Joan of Arc – charlatan or miracle-worker?
Organised in partnership with Magdalen College, Oxford
There is no ‘God for Harry’ spin here, but this is a book packed with crazed kings, dastardly betrayals and foul dungeons. [Diarmaid MacCulloch on The Hundred Years War, Vol IV]
Described by The Guardian as ‘the brain of Britain’, who ‘terrified opponents as a stellar QC’, as well as a ‘revered historian’, Lord Sumption became a Justice of The Supreme Court in January 2012.
After reading history at Magdalen College, Oxford, and serving for four years as a history Fellow of the College, Lord Sumption was called to the Bar (Inner Temple) in 1975 and took Silk in 1986. His practice covered all aspects of Commercial, EU and Competition, Public and Constitutional Law. He was appointed as a Deputy High Court Judge in 1992, and served as a Recorder between 1993 and 2001. He was appointed as a Judge of the Courts of Appeal of Jersey and Guernsey in 1995. Lord Sumption was a Judicial Appointments Commissioner from 2006 to 2011.
He is the author of Pilgrimage and The Albigensian Crusade, as well as the prize-winning, four-volume tome on the Hundred Years War, including Trial by Battle, Trial by Fire, Divided Houses and Cursed Kings. The eagerly anticipated final volume – Triumph and Illusion – will be coming out this summer. In Cursed Kings, Sumption, ‘strips away the layers to rediscover the personalities and events that lie beneath’ [Pennsylvania Press].
Tonight, Lord Sumption discusses Joan of Arc and the problems for a secular historian dealing with the supposedly miraculous. There will also be the opportunity to ask questions on any subject, including political views.
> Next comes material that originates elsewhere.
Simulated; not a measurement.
{"formula": "Am6HfO12", "space_group": "R-3", "property": "plasma frequency and Fermi velocity", "method": {"name": "r²SCAN", "program": "The DFT code and BoltzTraP2 26.3.1", "known_error": "In our tests on 28 metals, its plasma frequencies missed the measured ones by 13% in the median and were mostly too high, most of all in the magnets Fe and FeSn, at 1.7 and 2.6 times the measured."}, "notes": ["BoltzTraP2 interpolated the bands from 376 irreducible k-points. The sums over the Fermi surface are at 300 K, without spin–orbit coupling. The plasma frequency is Drude's, unscreened. All electrons are taken to have one mean free path λ, which isn't calculated. Correlations that make electrons heavier are left out.", "In reality an actinide's 5f bands are much changed by spin–orbit coupling and by correlation, which are left out, so these figures are only a rough guide wherever those bands reach the Fermi level.", "These are the figures of the magnetic order that is given, and can change much with that order.", "The remaining notes are on the crystal's structure and ground state.", "Nearly all the compounds of Am from which the hull is built are copies of like elements' compounds, so a missing competing phase is likelier than usual.", "A partly filled 5f shell has several states in r²SCAN, and a calculation can end in one that is up to 0.1 eV per atom above the lowest, with another gap and another ranking of the magnetic orders. In our tests against measurement, r²SCAN bound trivalent americium too weakly, by about 0.8 eV for each Am atom, and tetravalent by 0.4. So it can make americium divalent where it really isn't.", "r²SCAN can give a metal moments that are too large, or that the real one lacks, and can choose the wrong order."], "caution": "The crystal's structure or ground state is in some doubt; see the notes after the results.", "structure": {"cell": {"a": 10.019, "c": 9.548}, "sites": [["Am", "18f", 0.0491, 0.2574, 0.6557], ["Hf", "3a", 0, 0, 0], ["O", "18f", 0.0336, 0.2247, 0.4012], ["O", "18f", 0.0403, 0.1992, 0.8916]], "relaxed_in": "r²SCAN", "starting_structure": "a guess, made by putting other elements into another crystal's structure, with its cell estimated from like compounds, by learned potentials and a fit to DFT's volumes"}, "values": {"plasma_frequency_eV": 0.67, "rms_fermi_velocity_1e5_m_per_s": 0.68, "resistivity_times_mean_free_path_1e-16_ohm_m2": 80.2, "lowest_plasma_frequency_eV": 0.62, "highest_plasma_frequency_eV": 0.69, "resistivity_times_mean_free_path_along_best_axis_1e-16_ohm_m2": 75.6, "resistivity_times_mean_free_path_along_worst_axis_1e-16_ohm_m2": 91.5, "spin_polarisation_of_current_percent": 100}, "ground_state": {"method": "r²SCAN", "program": "dft", "energy_above_hull_meV_per_atom": 0, "magnetic_order": "ferromagnetic"}, "notes_on_the_results": {"notes": ["The plasma frequency is 0.69 eV in the ab plane and 0.62 along c, with a root mean square of 0.67.", "The resistivity times λ is 75.6 × 10⁻¹⁶ Ω m² in the ab plane and 91.5 along c, with a harmonic mean of 80.2.", "The mean plasma frequency is 0.67 eV for the majority spin and 0.00 eV for the minority spin, which add in squares. In these sums the two spins have 0.53 and 0.00 states per eV and atom. With one relaxation time, the current's spin polarisation is 100%, in favour of the majority spin.", "The remaining notes are on the crystal's structure and ground state.", "The ground state's moments on americium are the spins alone, without the orbital moments that spin–orbit coupling brings. The real moments on americium, and their order, may be quite different, or they may vanish.", "r²SCAN puts the filled 5f levels of americium too high and the empty ones too low, which can close a gap, and then makes its magnetic order unreliable. Such salts are usually insulators, so the real crystal may well have a gap."]}, "run_times": {"this_property": ["r²SCAN single point with band energies, 6 runs (19 atoms, 324 k-points, spin-polarised): from 1.9 min (bands at 50 k-points) to 3.7 min (bands at 320 k-points) on 16 vCPUs (Intel Xeon), summing to 17 min.", "BoltzTraP2, band interpolation and Boltzmann transport, 3 runs (19 atoms, 10 bands): from 4 s (50 irreducible k-points) to 5 s (376 irreducible k-points) on 4 vCPUs (AMD EPYC), summing to 13 s.", "Together these used 4.5 vCPU-hours."]}}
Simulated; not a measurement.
{"formula": "NaTa3O8", "space_group": "Ibam", "property": "point defect", "of": {"defect": "W on Ta's site", "site": ["Ta", "8j", 0.2395, 0.2628, 0]}, "method": {"name": "DD-RSH-CAM supercell at one k-point, with the atoms held where r²SCAN left them after a search in PBEsol, and corrected for its size", "program": "VASP 6.6.1, with our DFT code for the band gap and the permittivities, and pydefect 0.10.1 for the correction", "known_error": "Seventeen donors' levels were 0.19 eV from measured ones on average, but the six deeper than 0.1 eV were 0.4 off and the worst 1.7."}, "notes": ["Charges from +1 to −1 were calculated, in a supercell of 96 atoms whose images lie 10.1 Å apart. There, at one mean-value k-point, away from Γ, VASP relaxed eleven defect structures with PBEsol, and then, with r²SCAN, the best at each charge that the defect held. A relaxation stops, often at its first step in the second functional, once it is predicted to gain under 4 meV more in the first or 8 meV in the second, and that gain is counted. One that runs out of steps may have up to 50 meV left. The size correction (after Kumagai and Oba) uses a static permittivity of 22 to 74 by axis. Of two sites it is on the one that is lowest at a charge of +1, by 0.04 eV in PBEsol. Its other charges were started only there, and on another site its levels may differ.", "Where W has a partly filled d or f shell, its levels are less sure, since its structures and spins come from semilocal functionals, and a hybrid too can misplace such a shell.", "Each charge's spin was chosen at a k-point that splits degenerate levels, and in PBEsol unless another came close there, so a higher one may be the true one. Only the nearest neighbours are listed, so longer bonds may be left out.", "Spin–orbit coupling is left out, though it is strong in the 5d shell of W, so any level or spin that involves that shell is less sure.", "The remaining notes are on the crystal's structure and ground state.", "A real form can lie above another if it is made at high pressure or temperature. DFT can also misrank two forms, as r²SCAN puts rutile above anatase, and hcp Co above bcc.", "In a wide-gap oxide of Ti, V, Nb, Ta, Mo or W, the gap in r²SCAN is typically 0 to 15% below the measured edge of absorption, by our tests."], "caution": "Some of these results are doubtful; see the notes after them.", "values": {"host_band_gap_eV": 5.22, "stable_charges": [1, 0, -1], "transition_levels": [{"charges": "+1/0", "above_valence_band_eV": 3.59, "below_conduction_band_eV": 1.63}, {"charges": "0/-1", "above_valence_band_eV": 4.94, "below_conduction_band_eV": 0.29}]}, "structure": {"cell": {"a": 7.244, "b": 10.411, "c": 7.024}, "sites": [["Na", "4a", 0, 0, 0.25], ["Ta", "4b", 0.5, 0, 0.25], ["Ta", "8j", 0.2395, 0.2628, 0], ["O", "8j", 0.0112, 0.8272, 0], ["O", "8j", 0.115, 0.4298, 0], ["O", "16k", 0.1947, 0.358, 0.2968]], "relaxed_in": "r²SCAN", "starting_structure": "a measured one from the Crystallography Open Database"}, "ground_state": {"method": "r²SCAN", "program": "our DFT code", "energy_above_hull_meV_per_atom": 8, "magnetic_order": "none"}, "notes_on_the_results": {"notes": ["VASP then ran DD-RSH-CAM on three of the defect's structures and on the perfect cell, with the atoms held. Those are the states that were stable in r²SCAN or might become so, with any other spin that lay lowest in PBEsol but that neither of the two could hold, and the hybrid hasn't tested any other charge. The valence-band top is the perfect cell's highest level, moved by r²SCAN's step from its k-point to the true top, and the gap of 5.2 eV is DD-RSH-CAM's by our DFT code. These values leave out spin–orbit coupling, which hardly changes the ground state's gap. DD-RSH-CAM's share of exact exchange falls from 100% at short range to 19% at long range, which is the inverse of the crystal's electronic permittivity, and is half way between at 0.3 Å. Where a band edge is made of d levels whose shell isn't full, DD-RSH-CAM's gap can be far too wide: by 1 to 3 eV in the monoxides from MnO to NiO (Liu et al., 2020, J. Phys.: Condens. Matter 32, 015502). In our tests it is 0.7 eV too wide in TiO₂, whose shell is empty, and in LiCoO₂, whose cobalt has no moment, it is 6.5 eV where HSE06 gives 4.2.", "As the Fermi level rises through the gap, the defect's charge goes from +1 to 0, then −1. (+1/0) lies 3.59 eV above the valence-band top and 1.63 eV below the conduction-band bottom. (0/−1) lies 4.94 eV above the valence-band top and 0.29 eV below the conduction-band bottom.", "Counting from the valence-band top, the study from r²SCAN's energies, in HSE06's gap of 4.2 eV, has (+1/0) at 3.31 eV; (0/−1) at 4.01 eV. That puts (+1/0) 0.92 eV and (0/−1) 0.22 eV below HSE06's conduction-band bottom.", "At a charge of +1, it has 7 O at 1.86 to 2.30 Å, where Ta had 7 O at 1.93 to 2.33 Å. At a charge of 0, with one unpaired electron and 83% of the atoms' spin on one W, it has 7 O at 1.91 to 2.32 Å, where Ta had 7 O at 1.93 to 2.33 Å. At a charge of −1, it has 7 O at 1.91 to 2.35 Å, where Ta had 7 O at 1.93 to 2.33 Å.", "At a charge of −1, DD-RSH-CAM leaves a force of 1.3 eV/Å, net of any in the perfect cell, on an atom, so that state might gain up to some tenths of an eV by relaxing.", "The remaining notes are on the crystal's structure and ground state.", "The crystal lies 8 meV per atom above another structure of this formula, one built by analogy with a form of LiTa₃O₈, in space group C2/c."]}, "run_times": {"this_property": ["Our DFT code, r²SCAN DFPT permittivity and Born charges with their ground state (24 atoms, 48 k-points, further k-points of its own for the field's response): 20 s on 4 vCPUs (AMD EPYC 9R45).", "Our DFT code, RPA@r²SCAN dielectric matrix at one q-point with its ground state (24 atoms, 4 k-points, 1,105 empty bands, 150 eV screening cutoff): 33 s on 16 vCPUs (Intel Xeon).", "Our DFT code, DD-RSH-CAM single point (24 atoms, 3×3×3 k-mesh): 33 s on 16 vCPUs (Intel Xeon).", "Our DFT code, DD-RSH-CAM's screened stand-in single point with band energies (24 atoms, 3×3×3 k-mesh, bands at 3 k-points): 65 s on 16 vCPUs (Intel Xeon).", "Our DFT code, r²SCAN single point (24 atoms, 48 k-points): 17 s on 4 vCPUs (Intel Xeon Platinum 8488C).", "Our DFT code, HSE06 single point with band energies (24 atoms, 3×3×3 k-mesh, bands at 3 k-points): 69 s on 16 vCPUs (Intel Xeon).", "Our DFT code, r²SCAN single point with band energies (24 atoms, 4×4×4 k-mesh, bands at 4 k-points): 18 s on 4 vCPUs (Intel Xeon).", "Our DFT code, r²SCAN DFPT Γ-point phonons, permittivity and Born charges with their ground state (24 atoms, 48 k-points, further k-points of its own for the field's response): 2.7 min on 4 vCPUs (Intel Xeon 6975P-C).", "pydefect, finite-size charge corrections, 13 runs: 2 to 3 s each on 4 vCPUs (AMD EPYC), summing to 32 s.", "Its runs, timed or not, include those on the perfect crystal, and the semilocal search for the defect's structures."]}}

The Q&A will be led by Professor Hannah Skoda. Hannah Skoda is Fellow in Medieval History at St John’s College, Oxford. She has published on medieval violence, legalism, Dante, late medieval disability, and late medieval slavery. She has wide-ranging interests in the social and cultural history of the later Middle Ages, and is currently working on nostalgia in the fourteenth-century.